Dante Writes: My Make You Laugh Bucket List

I love to make people laugh. I love seeing people’s face and hearing the laughter roar out. But I want my comedy to be powerful. And I want people to laugh a certain way. I present to you, my list of ways to make you laugh; and I want to do it before I die. Here we go:

Pee On Yourself:

There is a point I believe where you can laugh so hard that you lose control of some of your body parts/functions. Well, here’s an example: bladder control. I want you to laugh so hard you pee on yourself. Even if it’s a little bit. Piss away the stress as you giggle at my awesome comedy.

Cry:

I still don’t really understand how it happens but people have cried while laughing; I know I have. And out of everything on this list, this is the only one where I actually succeeded in on a consistent basis. I want tears streaming down your face. I want you to look like you’re at a loved one’s funeral. I want your tears to be able to quench the thirst of all of America.

Die:

On a dark side, I would like to make you laugh to the point you die; most likely from a lack of air because you’re just laughing so much; too much to breathe.

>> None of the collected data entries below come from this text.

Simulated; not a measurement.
{"formula": "CaNi2In2", "space_group": "C2/m", "property": "orbital make-up of the electronic states", "method": {"name": "r²SCAN, with Löwdin's projections of the states", "program": "our DFT code", "known_error": "In our tests on 61 crystals, our DFT code and VASP agreed within 0.05 eV on a centre and 1 point on a share nine times in ten, but another choice of orbitals often changes a share by 10 to 60% of itself, and typically moves a centre by 0.1 eV, or by 0.3 for an early metal's d and 0.7 for a metal's p."}, "notes": ["Our DFT code projects the states on free atoms' orbitals, made orthogonal by Löwdin's method, and our own script averages over energy, so counts and shares are approximate.", "A shell's centre is the mean energy of the middle 80% of its filled states, over all its element's atoms, and its marks are the means around their 10% and 90% points. Its count includes its share of the bonds, so a formally empty shell has one too.", "Energies are from the Fermi level, and states are counted down to −12 eV, or −17 for In 5s and In 5p. A shell may have gaps between its marks, so its centre is a mean and needn't be a level. Weight in a distant band can pull a mark far out, and the centre too.", "Densities of states are of both spins, and are converged to about 5%, except beside narrow peaks and in dips. Those at the Fermi level are averaged over about 0.1 eV, so beside a steep edge they take in its tail.", "The rest of the states lies in shells that aren't named, such as most elements' outer s, or in no orbital, as between the atoms. Most metals' empty p shells aren't projected on, so their neighbours' counts and shares take in part of that weight.", "The empty d shell of Ca is projected on for the shares, and not for the counts.", "The d shell of Ca is wide enough to take in part of the neighbours' states, so its weight at the Fermi level can be too high.", "These states are calculated without spin–orbit coupling, which would split In 5p."], "values": {"filled_shells": {"Ni 3d": {"electrons_per_atom": 9.0, "centre_eV": -1.69, "lower_mark_eV": -2.8, "upper_mark_eV": -0.7}, "In 5s": {"electrons_per_atom": 1.3, "centre_eV": -5.87, "lower_mark_eV": -8.3, "upper_mark_eV": -2.1}, "In 5p": {"electrons_per_atom": 2.4, "centre_eV": -2.89, "lower_mark_eV": -6.4, "upper_mark_eV": -0.6}}, "states_at_the_fermi_level_per_eV_per_atom": 0.58, "mean_states_per_eV_per_atom_in_ranges_from_the_fermi_level": {"−1.5 to 0 eV": 1.26, "−0.3 to 0 eV": 0.58, "0 to 0.3 eV": 0.59, "0 to 1.5 eV": 0.5}, "shares_at_the_fermi_level_percent": {"Ni 3d": 48, "In 5p": 30, "Ca 3d": 9, "In 5s": 6, "the rest": 9}, "states_at_the_fermi_level_per_eV_per_atom_of_its_element": {"Ca 3d": 0.25, "Ni 3d": 0.69, "In 5s": 0.081, "In 5p": 0.43}}, "structure": {"cell": {"a": 10.238, "b": 4.035, "c": 4.997, "beta": 103.76}, "sites": [["Ca", "2a", 0, 0, 0], ["Ni", "4i", 0.2652, 0, 0.8824], ["In", "4i", 0.3481, 0, 0.4208]], "relaxed_in": "r²SCAN", "starting_structure": "a calculated one from the Alexandria database"}, "ground_state": {"method": "r²SCAN", "program": "our DFT code", "energy_above_hull_meV_per_atom": 64, "magnetic_order": "none"}, "notes_on_the_results": {"notes": ["Within 1.5 eV of the Fermi level the density of states, per eV and atom and averaged over about 0.1 eV, is highest (2.13) at −1.40 eV. It stays above half of that from −2.78 to −0.68 eV, which reaches beyond those 1.5 eV. Within 1.5 eV of the Fermi level it is lowest (0.40) at the upper end of that range."]}, "run_times": {"this_property": ["Our DFT code, r²SCAN single point with density of states, 2 runs (5 atoms, 800 k-points, 4,536-point k-mesh for the density of states): 33 to 34 s each on 16 vCPUs (AMD EPYC).", "Of these, the runs added for the analysis of the shells (methods run: r²SCAN) used 8.8 vCPU-minutes.", "Of these, the runs added for the analysis of the Fermi level (methods run: r²SCAN) used 9.1 vCPU-minutes.", "A calculation may also rest on runs that weren't added for it."]}}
BO₃ groups"}, {"frequency_cm-1": 162, "symmetry": "Ag", "relative_intensity": null, "raman_active": true, "kinetic_energy": "Zn 54%, O 41%"}, {"frequency_cm-1": 172, "symmetry": "Bg", "relative_intensity": null, "raman_active": true, "kinetic_energy": "O 54%, Zn 45%"}, {"frequency_cm-1": 178, "symmetry": "Bu (⊥ b)", "relative_intensity": 1, "raman_active": false, "kinetic_energy": "Zn 76%, O 22%"}, {"frequency_cm-1": 181, "symmetry": "Ag", "relative_intensity": null, "raman_active": true, "kinetic_energy": "Zn 62%, O 34%"}, {"frequency_cm-1": 181, "symmetry": "Bu (⊥ b)", "relative_intensity": 4, "raman_active": false, "kinetic_energy": "Zn 63%, O 35%"}, {"frequency_cm-1": 184, "symmetry": "Au (∥ b)", "relative_intensity": 0, "raman_active": false, "kinetic_energy": "Zn 71%, O 29%"}, {"frequency_cm-1": 187, "symmetry": "Bg", "relative_intensity": null, "raman_active": true, "kinetic_energy": "O 57%, Zn 38%"}, {"frequency_cm-1": 188, "symmetry": "Au (∥ b)", "relative_intensity": 0, "raman_active": false, "kinetic_energy": "O 69%, Zn 29%", "motion": "turns BO₃ groups"}, {"frequency_cm-1": 191, "symmetry": "Bu (⊥ b)", "relative_intensity": 0, "raman_active": false, "kinetic_energy": "O 63%, Zn 33%"}, {"frequency_cm-1": 201, "symmetry": "Bg", "relative_intensity": null, "raman_active": true, "kinetic_energy": "Zn 86%"}, {"frequency_cm-1": 205, "symmetry": "Au (∥ b)", "relative_intensity": 0, "raman_active": false, "kinetic_energy": "O 78%, Zn 17%"}, {"frequency_cm-1": 206, "symmetry": "Bu (⊥ b)", "relative_intensity": 5, "raman_active": false, "kinetic_energy": "O 67%, Zn 30%"}, {"frequency_cm-1": 208, "symmetry": "Ag", "relative_intensity": null, "raman_active": true, 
[-1.82, 7.19, 19.82], [-3.6, 7.24, 20.89], [-7.22, 5.36, 22.11], [-5.32, 3.61, 22.35], [-5.2, 5.47, 23.46], [-8.18, 6.23, 24.98], [-9.01, 7.2, 6.9], [1.78, 1.8, 7.85], [-0.02, 1.81, 8.79], [-9.01, 7.2, 9.52], [3.58, 3.6, 10.49], [-0.01, 1.8, 11.49], [-8.99, 7.19, 12.1], [1.8, 1.8, 13.11], [0.0, 1.8, 14.15], [-8.99, 7.19, 14.67], [0.0, 0.0, 15.71], [0.0, 1.8, 16.75], [-8.99, 7.19, 17.27], [1.8, 1.8, 18.31], [-0.0, 1.78, 19.37], [-9.0, 7.18, 19.84], [-10.77, 7.2, 20.92], [-0.01, 1.8, 21.99], [-9.02, 7.15, 22.38], [-9.01, 8.95, 23.39], [-1.35, 3.12, 25.02], [1.78, 3.6, 6.9], [-1.81, 1.8, 7.85], [-0.02, 5.4, 8.79], [1.78, 3.6, 9.52], [-0.02, 3.6, 10.49], [-0.01, 5.4, 11.49], [1.8, 3.6, 12.1], [-1.8, 1.8, 13.11], [0.0, 5.39, 14.15], [1.8, 3.6, 14.67], [0.0, 3.6, 15.71], [0.0, 5.39, 16.75], [1.8, 3.6, 17.27], [-1.8, 1.8, 18.31], [0.01, 5.43, 19.35], [1.79, 3.58, 19.89], [-0.01, 3.56, 20.91], [0.0, 5.36, 21.94], [1.78, 3.6, 22.52], [-1.97, 1.81, 23.5], [-6.16, 4.3, 24.9], [-3.31, 5.12, 39.18], [-2.19, 6.2, 38.07], [-4.12, 8.4, 38.07], [-4.8, 5.49, 37.98], [-6.5, 5.9, 36.94], [-3.7, 6.69, 36.94], [-4.5, 3.9, 36.95], [-6.17, 4.23, 35.78], [-5.31, 7.19, 35.77], [-3.2, 5.08, 35.7], [-2.09, 6.28, 34.53], [-4.1, 8.29, 34.53], [-3.62, 6.76, 33.29], [-4.49, 3.77, 33.3], [-6.62, 5.9, 33.24], [-6.11, 4.3, 32.11], [-3.32, 5.08, 32.12], [-5.32, 7.07, 32.12], [-4.82, 5.47, 31.0], [-4.21, 8.19, 30.94], [-2.15, 6.4, 30.92], [-3.72, 6.68, 29.7], [-4.54, 3.91, 29.71], [-3.43, 5.11, 28.39], [-5.24, 7.15, 28.44], [-6.1, 4.17, 28.41], [-4.94, 5.47, 27.27], [-2.12, 6.26, 27.28], [-4.13, 8.28, 27.3], [-6.49, 5.92, 26.17], [-4.54, 3.77, 26.1], [-3.8, 6.72, 26.09], [-5.41, 7.11, 24.92], [-8.11, 6.32, 39.18], [-6.99, 7.4, 38.07], [1.88, 2.41, 38.07], [-9.6, 6.69, 37.98], [3.08, 3.5, 36.94], [-8.49, 7.89, 36.94], [-5.69, 8.7, 36.95], [-7.37, 9.02, 35.78], [0.68, 1.2, 35.77], [-7.99, 6.28, 35.7], [-6.88, 7.48, 34.53], [1.89, 2.29, 34.53], [-8.41, 7.96, 33.29], [-5.69, 8.56, 33.3], [2.97, 3.5, 33.24], [-7.31, 9.1, 32.11], [-8.11, 6.28, 32.12], [0.67, 1.07, 32.12], [-9.61, 6.66, 31.0], [1.78, 2.2, 30.94], [-6.95, 7.6, 30.92], [-8.52, 7.86, 29.71], [-5.74, 8.68, 29.71], [-8.25, 6.28, 28.43], [0.76, 1.18, 28.47], [-7.32, 8.94, 28.44], [-9.78, 6.68, 27.33], [-6.96, 7.43, 27.34], [1.86, 2.29, 27.29], [3.1, 3.5, 26.21], [-5.78, 8.6, 26.18], [-8.62, 7.86, 26.12], [0.47, 1.07, 24.91], [1.48, 3.92, 39.18], [-0.99, 1.41, 38.07], [-2.92, 3.6, 38.07], [-0.01, 4.29, 37.98], [-1.71, 4.7, 36.94], [-2.5, 1.9, 36.94], [0.3, 2.7, 36.95], [-1.37, 3.03, 35.78], [-0.52, 5.99, 35.77], [1.6, 3.88, 35.7], [-0.89, 1.49, 34.53], [-2.9, 3.49, 34.53], [-2.42, 1.97, 33.29], [0.3, 2.57, 33.3], [-1.82, 4.7, 33.24], [-1.32, 3.1, 32.11], [1.47, 3.88, 32.12], [-0.53, 5.87, 32.12], [-0.02, 4.27, 31.0], [-3.02, 3.4, 30.94], [-0.95, 1.6, 30.92], [-2.52, 1.88, 29.72], [0.27, 2.7, 29.72], [1.37, 3.9, 28.44], [-0.45, 5.98, 28.48], [-1.31, 2.99, 28.52], [-0.13, 4.28, 27.36], [-0.91, 1.47, 27.36], [-2.91, 3.51, 27.32], [-1.56, 4.68, 26.21], [0.21, 2.59, 26.18], [-2.53, 1.96, 26.25], [-0.32, 5.73, 24.86]], "largest_force_eV_per_A": 0.03}, "notes_on_the_results": {"warnings": ["The joined cell has rearranged, moving an atom of O in ZrO₂ by 3.6 Å, and another search could end elsewhere.", "The crystals have begun to react or mix, and the values include that. These atoms have lost at least half of their shortest bonds to their own crystal, and are bonded to the other: 3 O of ZrO₂ (from Zr to V)."]}, "run_times": ["structure search with the learned potential PET-MAD and D3 (204 atoms): 541 s on 16 vCPUs (AMD EPYC).", "r²SCAN+rVV10 potentials and edges of a bulk crystal in our DFT code (6 atoms): 4 s on 16 vCPUs (AMD EPYC).", "HSE06 band edges of a bulk crystal in our DFT code (6 atoms): 6 s on 16 vCPUs (AMD EPYC).", "r²SCAN+rVV10 relaxation of a slab in our DFT code, 3 runs (99 to 204 atoms): 67 to 864 s each on 16 vCPUs (AMD EPYC, Intel Xeon).", "r²SCAN+rVV10 single point of a slab in our DFT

One of my semi-favorite shows, 1,000 Ways to Die, had one guy die from laughter; although in that case, he literally laughed for over a day and one of the things that happens when you laugh is that your heart and respiratory system is irregular; if only for the moment you’re laughing. In a continual state of laughter, it can really mess up your body. If my jokes make you laugh like that, then great.

Fall out of your seat:

This is one I’ve been able to pull off, but not often enough. If you’re sitting down, I want to make you so weak from laughter that you end up “ROTFLMAO!”. I’ve had moments myself where I just had to lie on the floor because I couldn’t stand or sit any longer. I love watching that happen to everybody.

Snort like a pig:

As mentioned earlier, laughing can take your breath away. And while laughing, you’ll need to inhale so you can avoid suffocating. Welp, I want you to inhale so deeply you end up snorting.

Make a scene in public:

I love this one. Let’s say we’re in Wal-Mart ok? And I crack one of my awesome jokes and you just roar with laughter. Right there. In the aisle with 7 other people. You don’t mean to, but the urge to laugh is too great to contain; you just gotta let it out! People will stare at you; including me, like you’re crazy.

And that’s about it. I want you to laugh, laugh, laugh. And I will not rest until I get people to laugh through the list I have here. Really, I will not rest, my spirit will haunt those that don’t even laugh.